## YOUR TASK
Produce word for word the lines of the data below running from the one that has "NaRhF6 & R-3" to the one that has "Ga2 S1 Se1 &", inclusive, and no others.

== Segment start ==

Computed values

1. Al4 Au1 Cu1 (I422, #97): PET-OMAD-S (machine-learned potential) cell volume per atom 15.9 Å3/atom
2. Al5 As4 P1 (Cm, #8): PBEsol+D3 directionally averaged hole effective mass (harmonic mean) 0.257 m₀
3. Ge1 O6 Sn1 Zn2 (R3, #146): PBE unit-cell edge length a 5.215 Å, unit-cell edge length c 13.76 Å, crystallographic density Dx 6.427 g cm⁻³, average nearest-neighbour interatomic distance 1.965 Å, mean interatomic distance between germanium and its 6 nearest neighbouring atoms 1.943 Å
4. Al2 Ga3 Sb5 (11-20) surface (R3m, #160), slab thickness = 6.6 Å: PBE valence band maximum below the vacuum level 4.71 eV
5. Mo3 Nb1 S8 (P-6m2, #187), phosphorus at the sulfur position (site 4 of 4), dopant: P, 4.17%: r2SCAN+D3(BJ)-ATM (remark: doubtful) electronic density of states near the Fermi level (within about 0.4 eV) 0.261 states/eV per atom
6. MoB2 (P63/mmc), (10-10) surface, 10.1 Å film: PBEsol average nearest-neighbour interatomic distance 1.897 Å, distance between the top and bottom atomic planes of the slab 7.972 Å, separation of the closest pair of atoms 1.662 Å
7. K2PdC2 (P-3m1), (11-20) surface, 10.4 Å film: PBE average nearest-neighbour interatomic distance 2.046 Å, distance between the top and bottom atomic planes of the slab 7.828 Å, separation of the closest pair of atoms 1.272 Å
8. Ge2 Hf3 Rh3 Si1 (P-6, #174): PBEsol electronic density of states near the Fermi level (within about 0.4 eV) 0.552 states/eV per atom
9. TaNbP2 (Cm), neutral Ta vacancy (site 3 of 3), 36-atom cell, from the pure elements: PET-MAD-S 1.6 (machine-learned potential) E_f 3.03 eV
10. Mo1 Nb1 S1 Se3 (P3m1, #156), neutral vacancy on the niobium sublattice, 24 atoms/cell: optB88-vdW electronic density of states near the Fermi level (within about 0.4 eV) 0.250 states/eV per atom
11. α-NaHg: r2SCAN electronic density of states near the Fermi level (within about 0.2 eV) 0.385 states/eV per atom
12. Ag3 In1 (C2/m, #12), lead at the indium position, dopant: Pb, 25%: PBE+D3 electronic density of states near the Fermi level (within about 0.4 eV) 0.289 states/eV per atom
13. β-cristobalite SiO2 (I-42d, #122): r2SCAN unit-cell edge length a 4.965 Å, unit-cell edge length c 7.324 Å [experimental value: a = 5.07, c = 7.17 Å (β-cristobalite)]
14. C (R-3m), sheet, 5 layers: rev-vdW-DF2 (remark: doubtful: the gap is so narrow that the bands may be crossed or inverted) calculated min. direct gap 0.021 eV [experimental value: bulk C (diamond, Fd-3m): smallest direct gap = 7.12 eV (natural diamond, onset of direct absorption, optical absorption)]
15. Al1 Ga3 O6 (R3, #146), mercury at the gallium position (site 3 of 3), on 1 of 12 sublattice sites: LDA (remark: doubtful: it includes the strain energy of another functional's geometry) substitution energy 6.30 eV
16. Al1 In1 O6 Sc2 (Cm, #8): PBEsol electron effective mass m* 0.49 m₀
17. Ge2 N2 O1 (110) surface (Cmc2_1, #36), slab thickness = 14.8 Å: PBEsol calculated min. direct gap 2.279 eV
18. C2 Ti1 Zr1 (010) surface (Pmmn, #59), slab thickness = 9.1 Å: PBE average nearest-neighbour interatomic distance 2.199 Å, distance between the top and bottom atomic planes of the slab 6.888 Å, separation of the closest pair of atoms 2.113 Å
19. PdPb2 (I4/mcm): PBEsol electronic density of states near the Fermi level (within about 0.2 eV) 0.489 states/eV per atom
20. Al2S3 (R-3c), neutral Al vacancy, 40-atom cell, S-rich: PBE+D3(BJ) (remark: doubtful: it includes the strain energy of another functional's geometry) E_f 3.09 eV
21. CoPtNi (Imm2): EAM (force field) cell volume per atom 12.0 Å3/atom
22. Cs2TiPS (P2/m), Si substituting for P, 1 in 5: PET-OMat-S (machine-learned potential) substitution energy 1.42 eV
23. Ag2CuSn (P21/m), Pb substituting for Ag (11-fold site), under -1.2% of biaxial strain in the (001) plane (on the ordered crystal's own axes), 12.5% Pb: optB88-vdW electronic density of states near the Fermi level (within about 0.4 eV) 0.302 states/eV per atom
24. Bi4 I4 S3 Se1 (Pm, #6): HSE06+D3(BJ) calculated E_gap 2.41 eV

== Segment end ==
== Segment start ==

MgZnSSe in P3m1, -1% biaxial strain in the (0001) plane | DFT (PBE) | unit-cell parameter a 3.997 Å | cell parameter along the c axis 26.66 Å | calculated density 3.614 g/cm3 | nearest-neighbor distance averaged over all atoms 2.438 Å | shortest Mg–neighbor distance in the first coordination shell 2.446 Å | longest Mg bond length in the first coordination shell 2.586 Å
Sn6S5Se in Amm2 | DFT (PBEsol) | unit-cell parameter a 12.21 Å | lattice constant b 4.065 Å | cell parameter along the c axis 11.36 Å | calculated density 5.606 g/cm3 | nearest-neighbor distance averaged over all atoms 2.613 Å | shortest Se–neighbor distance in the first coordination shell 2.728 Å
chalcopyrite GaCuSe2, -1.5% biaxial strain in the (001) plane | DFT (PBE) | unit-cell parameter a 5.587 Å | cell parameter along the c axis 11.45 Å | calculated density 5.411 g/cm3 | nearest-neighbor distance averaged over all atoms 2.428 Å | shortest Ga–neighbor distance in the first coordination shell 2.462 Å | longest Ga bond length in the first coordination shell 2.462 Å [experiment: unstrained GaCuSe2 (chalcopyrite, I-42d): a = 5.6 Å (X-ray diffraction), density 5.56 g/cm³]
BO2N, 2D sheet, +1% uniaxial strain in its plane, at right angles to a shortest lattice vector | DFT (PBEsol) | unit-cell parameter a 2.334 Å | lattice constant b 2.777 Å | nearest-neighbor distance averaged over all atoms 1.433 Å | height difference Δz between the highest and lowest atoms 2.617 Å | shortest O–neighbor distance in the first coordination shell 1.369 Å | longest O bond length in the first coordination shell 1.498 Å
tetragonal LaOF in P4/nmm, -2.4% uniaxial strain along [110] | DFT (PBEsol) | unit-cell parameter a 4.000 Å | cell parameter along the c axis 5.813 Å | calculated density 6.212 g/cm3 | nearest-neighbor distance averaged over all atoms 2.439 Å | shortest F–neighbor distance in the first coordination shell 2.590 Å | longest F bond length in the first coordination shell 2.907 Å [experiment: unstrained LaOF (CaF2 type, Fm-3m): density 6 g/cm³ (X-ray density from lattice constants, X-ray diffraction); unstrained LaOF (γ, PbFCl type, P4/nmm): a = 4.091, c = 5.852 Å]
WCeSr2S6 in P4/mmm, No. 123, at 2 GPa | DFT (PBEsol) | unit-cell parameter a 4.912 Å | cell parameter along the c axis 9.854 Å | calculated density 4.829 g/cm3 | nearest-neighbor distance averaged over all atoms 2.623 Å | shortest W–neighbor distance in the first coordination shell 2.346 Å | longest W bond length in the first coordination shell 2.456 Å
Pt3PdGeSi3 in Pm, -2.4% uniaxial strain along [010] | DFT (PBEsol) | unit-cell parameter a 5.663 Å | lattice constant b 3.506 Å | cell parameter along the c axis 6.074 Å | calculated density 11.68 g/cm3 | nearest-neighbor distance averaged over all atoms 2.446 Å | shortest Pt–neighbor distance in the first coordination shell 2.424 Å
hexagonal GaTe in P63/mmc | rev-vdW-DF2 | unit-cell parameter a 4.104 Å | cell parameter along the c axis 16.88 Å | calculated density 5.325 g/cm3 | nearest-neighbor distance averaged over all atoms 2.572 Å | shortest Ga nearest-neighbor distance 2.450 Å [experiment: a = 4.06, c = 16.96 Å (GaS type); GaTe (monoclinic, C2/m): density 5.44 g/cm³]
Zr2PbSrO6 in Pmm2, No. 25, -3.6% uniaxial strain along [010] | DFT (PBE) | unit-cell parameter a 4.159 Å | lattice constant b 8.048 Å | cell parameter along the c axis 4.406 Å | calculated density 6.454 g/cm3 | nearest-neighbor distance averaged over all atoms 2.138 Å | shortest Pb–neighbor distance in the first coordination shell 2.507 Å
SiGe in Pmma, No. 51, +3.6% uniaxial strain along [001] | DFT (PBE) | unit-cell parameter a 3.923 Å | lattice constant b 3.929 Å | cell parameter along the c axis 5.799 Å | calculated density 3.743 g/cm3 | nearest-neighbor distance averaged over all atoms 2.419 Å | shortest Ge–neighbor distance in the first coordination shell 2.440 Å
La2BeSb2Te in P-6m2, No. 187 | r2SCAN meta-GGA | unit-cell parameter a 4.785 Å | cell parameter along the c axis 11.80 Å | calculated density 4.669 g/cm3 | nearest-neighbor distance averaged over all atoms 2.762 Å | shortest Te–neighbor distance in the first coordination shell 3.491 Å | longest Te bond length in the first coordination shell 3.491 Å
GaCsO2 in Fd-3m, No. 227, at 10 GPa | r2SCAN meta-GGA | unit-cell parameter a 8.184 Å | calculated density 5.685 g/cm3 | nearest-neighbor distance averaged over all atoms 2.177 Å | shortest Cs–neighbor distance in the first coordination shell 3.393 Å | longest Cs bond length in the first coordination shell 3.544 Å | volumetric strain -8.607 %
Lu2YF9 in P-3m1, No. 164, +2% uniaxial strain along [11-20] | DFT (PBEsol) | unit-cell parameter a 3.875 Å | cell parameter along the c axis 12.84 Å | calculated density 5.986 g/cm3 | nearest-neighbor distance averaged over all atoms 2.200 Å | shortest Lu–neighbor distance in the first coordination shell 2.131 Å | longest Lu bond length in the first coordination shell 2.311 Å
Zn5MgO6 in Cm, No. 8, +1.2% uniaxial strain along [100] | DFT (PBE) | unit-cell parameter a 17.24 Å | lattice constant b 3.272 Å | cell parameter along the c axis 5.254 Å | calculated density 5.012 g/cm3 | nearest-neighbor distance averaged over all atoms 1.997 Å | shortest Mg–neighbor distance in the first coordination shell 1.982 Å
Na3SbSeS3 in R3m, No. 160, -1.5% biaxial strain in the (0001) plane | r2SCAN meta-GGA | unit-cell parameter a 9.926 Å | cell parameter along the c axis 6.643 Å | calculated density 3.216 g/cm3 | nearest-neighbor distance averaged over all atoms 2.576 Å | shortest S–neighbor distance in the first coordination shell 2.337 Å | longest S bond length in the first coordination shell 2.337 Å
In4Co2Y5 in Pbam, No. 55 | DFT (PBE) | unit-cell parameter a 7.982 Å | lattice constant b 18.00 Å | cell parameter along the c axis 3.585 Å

== Segment end ==
== Segment start ==

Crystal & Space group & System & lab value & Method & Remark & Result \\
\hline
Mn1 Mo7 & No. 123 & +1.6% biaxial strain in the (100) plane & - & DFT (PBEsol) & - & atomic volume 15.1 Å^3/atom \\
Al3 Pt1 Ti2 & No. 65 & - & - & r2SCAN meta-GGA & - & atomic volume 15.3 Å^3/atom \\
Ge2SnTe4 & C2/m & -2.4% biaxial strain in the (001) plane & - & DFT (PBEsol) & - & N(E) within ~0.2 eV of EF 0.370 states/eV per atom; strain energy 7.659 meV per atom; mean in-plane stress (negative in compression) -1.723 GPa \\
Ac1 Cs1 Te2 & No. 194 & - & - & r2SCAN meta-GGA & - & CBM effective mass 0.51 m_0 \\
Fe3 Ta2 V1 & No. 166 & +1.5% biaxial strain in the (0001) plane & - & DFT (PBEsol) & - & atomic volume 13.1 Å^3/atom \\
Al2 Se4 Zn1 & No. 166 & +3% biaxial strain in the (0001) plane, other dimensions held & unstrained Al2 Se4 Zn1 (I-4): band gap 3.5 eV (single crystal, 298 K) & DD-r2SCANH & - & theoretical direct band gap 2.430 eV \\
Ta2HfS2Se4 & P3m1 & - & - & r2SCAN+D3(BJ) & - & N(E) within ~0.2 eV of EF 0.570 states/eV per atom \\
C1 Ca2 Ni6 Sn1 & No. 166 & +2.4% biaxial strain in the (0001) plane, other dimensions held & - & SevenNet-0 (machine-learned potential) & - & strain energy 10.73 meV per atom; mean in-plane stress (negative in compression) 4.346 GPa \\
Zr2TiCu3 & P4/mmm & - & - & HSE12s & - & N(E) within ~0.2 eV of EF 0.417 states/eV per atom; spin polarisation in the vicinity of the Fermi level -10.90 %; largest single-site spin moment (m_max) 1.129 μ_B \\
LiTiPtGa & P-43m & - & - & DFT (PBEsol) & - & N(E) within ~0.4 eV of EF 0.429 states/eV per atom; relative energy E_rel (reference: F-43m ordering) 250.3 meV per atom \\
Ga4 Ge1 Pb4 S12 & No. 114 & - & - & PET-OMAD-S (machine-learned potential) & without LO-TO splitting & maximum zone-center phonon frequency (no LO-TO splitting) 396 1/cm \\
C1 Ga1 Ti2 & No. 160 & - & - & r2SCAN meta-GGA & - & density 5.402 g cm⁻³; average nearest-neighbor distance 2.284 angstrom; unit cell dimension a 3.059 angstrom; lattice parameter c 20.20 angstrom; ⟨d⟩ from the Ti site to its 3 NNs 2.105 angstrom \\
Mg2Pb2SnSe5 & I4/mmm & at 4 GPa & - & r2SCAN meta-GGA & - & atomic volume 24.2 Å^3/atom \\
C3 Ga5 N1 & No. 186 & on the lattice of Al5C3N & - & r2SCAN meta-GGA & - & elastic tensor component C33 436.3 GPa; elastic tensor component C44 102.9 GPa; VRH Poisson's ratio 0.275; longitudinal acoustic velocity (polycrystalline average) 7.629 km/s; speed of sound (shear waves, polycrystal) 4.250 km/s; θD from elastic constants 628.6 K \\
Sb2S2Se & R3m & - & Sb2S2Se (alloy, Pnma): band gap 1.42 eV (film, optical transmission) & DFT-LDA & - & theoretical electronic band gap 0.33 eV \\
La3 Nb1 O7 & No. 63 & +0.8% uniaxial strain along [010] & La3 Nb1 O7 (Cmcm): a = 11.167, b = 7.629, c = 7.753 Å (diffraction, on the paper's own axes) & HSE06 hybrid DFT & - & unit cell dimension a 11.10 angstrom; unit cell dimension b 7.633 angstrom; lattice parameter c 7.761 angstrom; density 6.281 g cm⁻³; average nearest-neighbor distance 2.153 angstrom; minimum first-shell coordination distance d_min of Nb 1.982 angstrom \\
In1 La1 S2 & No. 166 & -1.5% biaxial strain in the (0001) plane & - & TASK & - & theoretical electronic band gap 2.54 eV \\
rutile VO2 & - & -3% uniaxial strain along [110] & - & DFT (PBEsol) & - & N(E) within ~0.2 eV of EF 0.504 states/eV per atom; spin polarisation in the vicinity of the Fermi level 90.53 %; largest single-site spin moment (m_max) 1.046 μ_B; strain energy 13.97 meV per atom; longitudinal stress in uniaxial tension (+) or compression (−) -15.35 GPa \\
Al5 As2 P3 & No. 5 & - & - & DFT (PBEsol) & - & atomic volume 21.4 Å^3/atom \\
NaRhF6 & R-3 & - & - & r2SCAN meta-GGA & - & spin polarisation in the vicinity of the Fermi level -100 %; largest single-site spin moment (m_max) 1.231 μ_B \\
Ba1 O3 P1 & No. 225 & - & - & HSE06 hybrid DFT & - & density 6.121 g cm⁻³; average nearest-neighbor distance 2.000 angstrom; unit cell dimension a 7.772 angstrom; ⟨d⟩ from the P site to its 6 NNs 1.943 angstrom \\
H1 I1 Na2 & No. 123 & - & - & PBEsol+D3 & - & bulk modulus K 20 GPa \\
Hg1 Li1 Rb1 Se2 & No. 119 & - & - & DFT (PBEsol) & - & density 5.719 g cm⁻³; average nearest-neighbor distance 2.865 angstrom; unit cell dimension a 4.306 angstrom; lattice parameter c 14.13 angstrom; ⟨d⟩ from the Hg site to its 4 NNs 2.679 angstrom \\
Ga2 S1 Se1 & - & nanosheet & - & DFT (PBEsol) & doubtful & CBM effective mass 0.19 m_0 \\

== Segment end ==

## EXERCISE RESULT
NaRhF6 & R-3 & - & - & r2SCAN meta-GGA & - & spin polarisation in the vicinity of the Fermi level -100 %; largest single-site spin moment (m_max) 1.231 μ_B \\
Ba1 O3 P1 & No. 225 & - & - & HSE06 hybrid DFT & - & density 6.121 g cm⁻³; average nearest-neighbor distance 2.000 angstrom; unit cell dimension a 7.772 angstrom; ⟨d⟩ from the P site to its 6 NNs 1.943 angstrom \\
H1 I1 Na2 & No. 123 & - & - & PBEsol+D3 & - & bulk modulus K 20 GPa \\
Hg1 Li1 Rb1 Se2 & No. 119 & - & - & DFT (PBEsol) & - & density 5.719 g cm⁻³; average nearest-neighbor distance 2.865 angstrom; unit cell dimension a 4.306 angstrom; lattice parameter c 14.13 angstrom; ⟨d⟩ from the Hg site to its 4 NNs 2.679 angstrom \\
Ga2 S1 Se1 & - & nanosheet & - & DFT (PBEsol) & doubtful & CBM effective mass 0.19 m_0 \\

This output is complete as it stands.